* _What to work on_
Give back all the data exactly, line by line.

* _Given material_
○ ○ ○ ○ ○ ○ ○
DFT results

Compound & Space group & Case & Method & Average volume per atom [Å³/atom] & observed \\
\hline
YScZnIn & F-43m & - & r2SCAN & 23 & - \\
○ ○ ○ ○ ○ ○ ○
* _Output_
DFT results

Compound & Space group & Case & Method & Average volume per atom [Å³/atom] & observed \\
\hline
YScZnIn & F-43m & - & r2SCAN & 23 & - \\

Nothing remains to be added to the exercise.